**Problem details**
Use the text about Bitcoin to answer these short questions.
1. What is Bitcoin's monetary system based on, instead of being controlled by a central office?
2. With what kind of transactions does the Bitcoin technology reach its limits?
3. What vehicle is used as a comparison for the blocks in the Bitcoin blockchain?

*** Source document Section Begins ***

Bitcoin is supposed to be an electronic money system in which the participants can send money directly to each other. A monetary system that is not controlled by a central office but is based on a computer protocol. Theoretically, this monetary system should be accessible to everyone in the world. This would give a universal currency standard; a common “language” for all mankind.

But the theory is not so easy to translate into reality. Even though Bitcoin is already an electronic money system with no controlling middlemen, it cannot be used by all people. The reason for this is the scale it requires.

The problem becomes clear when one imagines how many transactions take place every day in the global economy. While the Bitcoin technology can easily transfer gigantic sums of money, it reaches its limits when it comes to high frequency transactions. The reason for this is technical: the blockchain, on which all transactions are recorded, only offers limited space for transactions.  

You can imagine it a bit like a bus. This bus has a limited number of seats. If all the seats are full, no more people can ride. The blocks in the Bitcoin blockchain are very similar. These too only have a certain number of “seats” for transactions. When all seats are occupied, no more transactions can be “joined” (i.e. confirmed).

*** Source document Section Ends ***
*** Data extract Section Begins ***

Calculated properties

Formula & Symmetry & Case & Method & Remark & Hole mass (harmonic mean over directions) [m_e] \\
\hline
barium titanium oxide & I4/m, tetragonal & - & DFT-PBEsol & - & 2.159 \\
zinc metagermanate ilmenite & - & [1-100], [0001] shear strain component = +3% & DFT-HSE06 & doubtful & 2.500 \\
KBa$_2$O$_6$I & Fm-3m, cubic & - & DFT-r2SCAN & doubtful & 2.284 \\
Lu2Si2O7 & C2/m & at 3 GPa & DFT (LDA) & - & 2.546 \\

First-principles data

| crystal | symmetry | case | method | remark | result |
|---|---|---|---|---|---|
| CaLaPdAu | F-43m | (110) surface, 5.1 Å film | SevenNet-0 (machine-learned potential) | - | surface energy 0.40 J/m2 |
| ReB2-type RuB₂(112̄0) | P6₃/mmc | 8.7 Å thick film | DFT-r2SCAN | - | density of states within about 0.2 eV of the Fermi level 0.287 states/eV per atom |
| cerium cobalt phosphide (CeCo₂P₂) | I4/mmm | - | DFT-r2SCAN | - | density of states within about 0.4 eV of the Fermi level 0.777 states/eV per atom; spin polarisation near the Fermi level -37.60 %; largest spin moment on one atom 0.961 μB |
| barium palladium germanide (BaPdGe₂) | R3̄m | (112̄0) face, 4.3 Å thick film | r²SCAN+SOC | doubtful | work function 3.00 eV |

*** Data extract Section Ends ***
*** Data extract Section Begins ***

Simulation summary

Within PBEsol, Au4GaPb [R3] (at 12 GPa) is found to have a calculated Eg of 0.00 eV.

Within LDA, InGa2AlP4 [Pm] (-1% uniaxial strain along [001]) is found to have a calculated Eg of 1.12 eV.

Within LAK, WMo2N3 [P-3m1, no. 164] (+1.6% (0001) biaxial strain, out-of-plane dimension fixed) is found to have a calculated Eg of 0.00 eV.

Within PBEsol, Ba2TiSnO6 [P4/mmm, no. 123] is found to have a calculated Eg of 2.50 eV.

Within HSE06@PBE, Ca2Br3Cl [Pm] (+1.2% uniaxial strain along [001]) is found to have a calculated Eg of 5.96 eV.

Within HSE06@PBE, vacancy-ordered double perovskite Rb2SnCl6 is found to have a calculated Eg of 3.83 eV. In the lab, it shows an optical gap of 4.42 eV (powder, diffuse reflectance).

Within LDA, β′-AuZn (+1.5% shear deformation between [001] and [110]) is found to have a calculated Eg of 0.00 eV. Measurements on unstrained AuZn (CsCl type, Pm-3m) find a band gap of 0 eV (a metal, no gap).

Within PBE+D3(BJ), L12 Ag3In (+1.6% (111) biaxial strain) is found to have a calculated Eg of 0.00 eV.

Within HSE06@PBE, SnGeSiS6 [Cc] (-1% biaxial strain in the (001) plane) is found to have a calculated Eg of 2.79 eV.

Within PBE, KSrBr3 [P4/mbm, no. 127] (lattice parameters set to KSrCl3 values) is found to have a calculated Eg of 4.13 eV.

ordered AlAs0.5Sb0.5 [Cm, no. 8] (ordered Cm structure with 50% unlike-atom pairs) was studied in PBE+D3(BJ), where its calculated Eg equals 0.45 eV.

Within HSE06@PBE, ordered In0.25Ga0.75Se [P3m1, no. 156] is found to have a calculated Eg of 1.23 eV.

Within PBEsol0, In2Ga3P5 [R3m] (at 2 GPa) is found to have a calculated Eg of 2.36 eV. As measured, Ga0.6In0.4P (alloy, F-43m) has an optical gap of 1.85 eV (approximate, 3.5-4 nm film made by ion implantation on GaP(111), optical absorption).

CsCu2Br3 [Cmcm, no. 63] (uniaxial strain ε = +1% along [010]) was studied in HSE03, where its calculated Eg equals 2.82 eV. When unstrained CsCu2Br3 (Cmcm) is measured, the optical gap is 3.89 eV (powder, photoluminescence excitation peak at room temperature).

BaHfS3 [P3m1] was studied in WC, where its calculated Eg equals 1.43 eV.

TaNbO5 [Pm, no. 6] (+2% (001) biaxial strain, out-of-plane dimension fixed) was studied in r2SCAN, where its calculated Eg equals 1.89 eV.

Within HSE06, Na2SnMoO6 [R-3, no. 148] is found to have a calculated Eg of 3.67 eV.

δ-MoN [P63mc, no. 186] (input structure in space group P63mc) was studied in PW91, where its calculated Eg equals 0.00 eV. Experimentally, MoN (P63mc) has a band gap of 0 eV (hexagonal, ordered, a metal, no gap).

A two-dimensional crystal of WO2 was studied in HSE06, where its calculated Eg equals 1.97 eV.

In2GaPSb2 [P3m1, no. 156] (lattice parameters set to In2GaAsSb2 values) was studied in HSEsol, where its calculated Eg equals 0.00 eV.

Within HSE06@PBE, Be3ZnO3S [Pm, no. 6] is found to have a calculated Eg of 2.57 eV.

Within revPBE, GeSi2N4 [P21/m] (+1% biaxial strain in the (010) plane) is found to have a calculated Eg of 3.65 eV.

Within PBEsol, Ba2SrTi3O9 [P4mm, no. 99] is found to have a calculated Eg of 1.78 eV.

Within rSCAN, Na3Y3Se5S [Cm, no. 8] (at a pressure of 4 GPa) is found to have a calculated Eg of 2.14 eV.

*** Data extract Section Ends ***

**Response below**
1. A computer protocol.
2. High frequency transactions.
3. A bus.